» **Instructions to follow**:
Return every line from the one with "SrAl2Si2 in P-3m1, at" through the one with "cubic scandium palladium", inclusive, exactly as it appears below.

─── Input data

Computed values

CdHg5Te6 (space group P3m1), point defect V_Hg^{×} (site 4 of 5), 36-site supercell, all Δμ = 0 relative to the elemental phases by PBEsol+D3 (remark: doubtful: it includes the strain energy of another functional's geometry) -> formation energy E_f 2.0 eV
CdAl4AsP3S (space group Pm) by PET-OMAD-S (machine-learned potential) -> ΔEf -0.6 eV per atom
Ta5CdS12 (space group P-62m), close pair by r²SCAN-L (remark: doubtful: it includes the strain energy of another functional's geometry) -> pair interaction energy E_int (negative values indicate attraction) 0.753 eV
Sr2Pt3Zn6, (10-10)-oriented film, around 13 Å in thickness, indices relative to the ordered structure's axes by r²SCAN-L -> workfunction 3.3 eV
Ru3B (space group Cmcm), (110) surface, 8.0 Å film by r2SCAN -> γ_surf 3.5 J m⁻²
Rh4InSe8 (space group F-43m) by r2SCAN -> DOS within ~0.4 eV of EF 0.554 states/eV per atom
CaLaAgSe3 (space group P21/m) by MACE-MPA-0 (machine-learned potential) -> Voigt–Reuss–Hill shear modulus 17.39 GPa, Young's modulus (Voigt–Reuss–Hill average) 46.03 GPa, ν (Hill average) 0.323, polycrystalline longitudinal elastic wave velocity vl 3.547 km/s, shear sound speed (polycrystalline) 1.813 km/s, Debye temperature from elastic wave velocities 200.6 K
PtCoO2 (space group R-3m), point defect Sn_Co, sublattice concentration 1/7 by HSE06 (remark: doubtful: the average over energy may be far from the value at the Fermi level itself, and can even change the other way) -> DOS within ~0.4 eV of EF 0.218 states/eV per atom
Ce6CoSn2 (space group P-62m) by PBEsol (remark: doubtful) -> total magnetic moment per atom 0.1 μB/atom
Co14Al23Ge (space group P1) by PBEsol -> DOS within ~0.4 eV of EF 0.564 states/eV per atom
cubic Rb3Bi (space group Fm-3m), (110) surface, 6.3 Å film by r2SCAN -> E_vac − E_VBM 2.1 eV
ZrCo3B2 (space group R-3m), vanadium-for-Zr substitution (site 1 of 2), sublattice concentration 1/6 by v2-sregTM -> DOS within ~0.4 eV of EF 0.524 states/eV per atom, spin polarization ratio near the Fermi energy -1.04 %, cell spin magnetic moment 1.015 μ_B, largest on-site spin moment 0.984 μ_B
Y4Co2InGa3 (space group Cm) by PBEsol -> DOS within ~0.4 eV of EF 0.770 states/eV per atom
NaMg2AlSe3S (space group Cm) by HSE06 -> average volume per atom 25 Å³/atom
Hf3Rh4In (space group R-3m) by HSE06 -> DOS within ~0.4 eV of EF 0.513 states/eV per atom
In2GaP2As(010) slab (space group Cm), thickness t = 8.2 Å by SCAN+rVV10 -> electron affinity (EA) 3.9 eV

* Na3PaU2Se6 (space group C2/m): r2SCAN+rVV10 mean Bader charge (Na) 0.86 e, mean Bader charge (Pa) 1.93 e, mean Bader charge (U) 1.75 e, mean Bader charge (Se) -1.33 e
* LaAgPb (space group P6₃mc): r2SCAN mean Bader charge (La) 1.49 e, mean Bader charge (Ag) -0.61 e, mean Bader charge (Pb) -0.87 e
* C₅H₄N₄O (space group P2₁/c): r2SCAN+rVV10 mean Bader charge (C) 0.41 e, mean Bader charge (H) 0.25 e, mean Bader charge (O) -0.73 e, mean Bader charge (N) -0.57 e
* Cs2SrCu2I6 (space group C2/m): r2SCAN+rVV10 mean Bader charge (Cs) 0.85 e, mean Bader charge (Sr) 1.52 e, mean Bader charge (Cu) 0.35 e, mean Bader charge (I) -0.65 e
* ZrRhPdAu (space group Pmmm): r2SCAN mean Bader charge (Zr) 1.82 e, mean Bader charge (Rh) -0.60 e, mean Bader charge (Pd) -0.49 e, mean Bader charge (Au) -0.73 e
* C₁₃H₉N₂O₃ReS (space group P1̄): r2SCAN+rVV10 mean Bader charge (N) -1.33 e, mean Bader charge (H) 0.08 e, mean Bader charge (Re) 1.51 e, mean Bader charge (C) 0.35 e, mean Bader charge (O) -1.22 e, mean Bader charge (S) -0.48 e
* FeB₂O₄ (space group P1̄): r2SCAN+U mean Bader charge (Fe) 1.51 e, mean Bader charge (B) 2.43 e, mean Bader charge (O) -1.59 e
* Y3AlSi3 (space group Cmcm): r2SCAN mean Bader charge (Y) 1.52 e, mean Bader charge (Al) 0.62 e, mean Bader charge (Si) -1.73 e
* CuSc6S4 (space group Cmcm): r2SCAN mean Bader charge (Cu) -2.29 e, mean Bader charge (Sc) 1.48 e, mean Bader charge (S) -1.65 e
* MgTi₂O₅ (space group Cmcm): r2SCAN mean Bader charge (Mg) 1.77 e, mean Bader charge (Ti) 2.26 e, mean Bader charge (O) -1.26 e
* Y₂Pd₂Si₃ (space group Cmcm): r2SCAN mean Bader charge (Y) 1.67 e, mean Bader charge (Pd) -0.82 e, mean Bader charge (Si) -0.57 e
* Sn₄SbSeS₂ (space group P2/m): r2SCAN+rVV10 mean Bader charge (Sn) 0.87 e, mean Bader charge (Sb) -0.57 e, mean Bader charge (Se) -0.91 e, mean Bader charge (S) -0.99 e
* ScCuSi (space group Pnma): r2SCAN mean Bader charge (Sc) 1.56 e, mean Bader charge (Cu) -0.49 e, mean Bader charge (Si) -1.07 e
* Ba₃Cu₆Ga₅ (space group Immm): r2SCAN mean Bader charge (Ba) 1.13 e, mean Bader charge (Cu) -0.32 e, mean Bader charge (Ga) -0.30 e
* Ag₄ICl₈ (space group C2/m): r2SCAN+rVV10 mean Bader charge (Ag) 0.68 e, mean Bader charge (I) 1.07 e, mean Bader charge (Cl) -0.48 e
* CoRuAs₆ (space group C2/m): r2SCAN mean Bader charge (Co) 0.15 e, mean Bader charge (Ru) -0.02 e, mean Bader charge (As) -0.02 e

Computed values

SnGeTe2 [R-3m] was studied in DFT (PBEsol), where its softest optical mode frequency at q = 0 (negative if unstable) equals -45.49 cm^-1.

Computed values

[r²SCAN] AlZnSbTe [No. 160], +2% uniaxial strain along [1-100], other dimensions held: lowest zone-center optical phonon frequency (negative if imaginary) = 48.95 cm^-1, direction-averaged optical dielectric constant = 9.143, long-wavelength index of refraction (isotropic average) = 3.024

According to HSEsol, AsIn (remark: without LO-TO splitting) has a highest phonon wavenumber at q = 0 (without LO–TO splitting) of 219 cm⁻¹. As measured, it has a highest zone-centre phonon of 217.4 cm⁻¹ (zincblende, 300 K, polarized micro-Raman).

CaIr2NbTi in I-4m2, neutral Nb vacancy defect, 25-atom cell / r2SCAN / mean radial shift ⟨Δr⟩ of the defect's first neighbours (negative if inward) 0.114 Å / largest displacement of a host atom 0.120 Å
HfSn4S9Se, neutral S vacancy (site 9 of 9) in a sheet, 30-atom cell / N12-SX (remark: doubtful) / ionisation energy 5.91 eV
GeMn2 in P6_3/mmc / MS-B86bl / density of states within about 0.2 eV of the Fermi energy 0.619 states/eV per atom / spin polarization around the Fermi energy -6.87 % / largest atomic spin magnetic moment 2.811 μB
Ga2S2Te2Zn in P1 / PET-OMat-S (machine-learned potential) / V/N 26.6 Å^3/atom
LiO in P-6m2, neutral Li vacancy (site 2 of 2), 48-atom cell / PBEsol / calculated largest Eg near the Fermi energy 1.933 eV / calculated highest occupied to lowest unoccupied eigenvalue gap 0.000 eV [experiment: undoped LiO (P63/mmc): optical gap 3.0 eV (powder, 295 K, UV/Vis diffuse reflectance)]
BiSbSnTe4 in P2/m, 2D sheet, 2 layers / HISS / CBM depth below vacuum 4.24 eV
Pd2Sn3 in P6_3/mmc, (0001) face, 19.5 Å film / HISS / WF 4.02 eV
AlB2 in P-3m1 / r2SCAN+SOC / density of states within about 0.4 eV of the Fermi energy 0.112 states/eV per atom
GeSi7 in I-42m, Sb atom occupying a Si lattice site (site 2 of 3), 1 in 28 / AM05 / calculated largest Eg near the Fermi energy 0.390 eV / calculated highest occupied to lowest unoccupied eigenvalue gap 0.000 eV
Al3In3PSb5 in P3m1, neutral antisite Sb on the In sublattice (next to 4 Sb), 36-atom cell, from the pure elements / PET-OMat-S (machine-learned potential) / defect formation enthalpy ΔHf 1.17 eV
ScRh3B in Pm-3m, neutral B vacancy, 35-atom cell, from the pure elements / PET-OMat-S (machine-learned potential) / defect formation enthalpy ΔHf 0.90 eV
CdN2Si in Pna2_1 / HSE06 / calculated energy band gap 2.85 eV
AsClSe in C2/m, 2D sheet, 2 layers / r2SCAN+D3(BJ) / cleavage energy 0.28 J m⁻²
As4Sc5Se in Immm, (010) face, 10.8 Å film / HSE06 / WF 3.63 eV
Co3FeNi3 in I4mm / PBEsol / V/N 10.5 Å^3/atom
At4MgSn, neutral Sn vacancy defect in a sheet, 36-atom cell, from the pure elements / HSE06 (remark: doubtful: it includes the strain energy of another functional's geometry) / defect formation enthalpy ΔHf 2.11 eV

SrAl2Si2 in P-3m1, at 6 GPa; r2SCAN; volume strain ε$_V$ -7.721 %
half-Heusler FeSbTa; LDA; bulk modulus K 210 GPa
Simulation summary

Formula & Symmetry & Case & Theory & Calculated band gap [eV] & measured \\
\hline
α-YC$_{2}$ & - & biaxially strained by +1% in the (001) plane & HISS & 0.0 & unstrained YC2 (CaC2 type (C11a), body-centred tetragonal, I4/mmm): band gap = 0 eV (a metal, no gap) \\
cubic scandium palladium phosphide (ScPdP) & F-43m, no. 216 & - & PBEsol+DMFT & 0.6 & - \\
cubic hafnium platinum silicide (HfPtSi) & F-43m, no. 216 & +1% strain applied along the [001] axis & HSE06 & 1.8 & - \\
trigonal Zn$_{2}$STe & P3m1, no. 156 & - & SCAN & 0.7 & ZnS0.5Te0.5 (alloy): band gap = 2.36 eV \\
CaZn2H3O3F3 & Cm & - & HSE06 & 5.6 & - \\
monoclinic Au$_{2}$Ga$_{2}$SeS$_{3}$ & Cm, no. 8 & - & HSE06 & 2.5 & - \\
ScV2N3 & Immm & - & HSE06 & 0.0 & - \\
hexagonal intermetallic Ti$_{3}$Ir$_{2}$PdAl$_{3}$ & P-62m, no. 189 & - & GGA-PBEsol & 0.0 & - \\
tetragonal intermetallic Zr$_{4}$PdAu & P4/mmm, no. 123 & - & HISS & 0.0 & - \\
tetragonal intermetallic LaNiGa$_{3}$ & I-4m2, no. 119 & - & r²SCAN & 0.0 & - \\
monoclinic yttrium lutetium nitride (Y$_{5}$LuN$_{6}$) & C2/m, no. 12 & - & HSE06 & 1.1 & - \\
trigonal In$_{3}$PAsSb & P3m1, no. 156 & - & HISS & 0.3 & - \\
Mg2ZnCd3Se3Te3 & Cm & - & rMS-RPBEl & 1.0 & - \\
cubic intermetallic W$_{3}$Nb & Pm-3n, no. 223 & - & HSE12s & 0.0 & - \\
rhombohedral zirconium ruthenium silicide (Zr$_{2}$Ru$_{3}$Si) & R-3m, no. 166 & - & HSE06 & 0.0 & - \\
Al2SSe2 & C2/m & - & DD-RSH-CAM & 2.1 & - \\
monoclinic Sc$_{3}$AsS$_{2}$Se$_{4}$ & Cm, no. 8 & +0.75% strain applied along the [010] axis & HSE06+D3(BJ) & 1.4 & - \\
rhombohedral titanium nitride (Ti$_{3}$N$_{4}$) & R-3m, no. 166 & lattice fixed to that of Hf$_{3}$N$_{4}$ & WC & 0.0 & unstrained Ti3N4 (phase not stated): optical gap = 0.93 eV \\
rhombohedral NaIO$_{3}$ & R3m, no. 160 & - & r2SCAN+D4 & 2.6 & - \\
hexagonal intermetallic Ti$_{3}$Co & P6$_{3}$/mmc, no. 194 & lattice fixed to that of Ti$_{3}$Ga & HSE12s & 0.0 & unstrained Ti3Co (phase not stated): band gap = 0 eV (a metal, no gap) \\
Cd2BeZnS3Se & Pm & - & HSE06 & 2.4 & - \\
CaLaCoCu & Amm2 & on the lattice of CaLaIrCu & HSE06 & 0.0 & - \\
triclinic ZnCd$_{4}$S$_{3}$Te$_{2}$ & P1, no. 1 & - & GLLB-SC & 1.7 & - \\
Cs6Te2SeS & P3 & - & DD-PBE0 & 3.4 & - \\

Computed values

We ran HSE06 (relaxed in HSE06) on a-InGaZnO4 with interstitial H (N = 168 atoms, sample 8) (remark: a learned potential made the glass; not checked against measurements; the RPA puts such levels lower in energy) and found that its transition level below conduction band (+1/-1, between each charge's most stable site, counting only the hydride at -1) is -0.84 eV and its transition level below conduction band (+1/-1, between each charge's most stable site) is -0.62 eV.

──────

» **Solved exercise**:
SrAl2Si2 in P-3m1, at 6 GPa; r2SCAN; volume strain ε$_V$ -7.721 %
half-Heusler FeSbTa; LDA; bulk modulus K 210 GPa
Simulation summary

Formula & Symmetry & Case & Theory & Calculated band gap [eV] & measured \\
\hline
α-YC$_{2}$ & - & biaxially strained by +1% in the (001) plane & HISS & 0.0 & unstrained YC2 (CaC2 type (C11a), body-centred tetragonal, I4/mmm): band gap = 0 eV (a metal, no gap) \\
cubic scandium palladium phosphide (ScPdP) & F-43m, no. 216 & - & PBEsol+DMFT & 0.6 & - \\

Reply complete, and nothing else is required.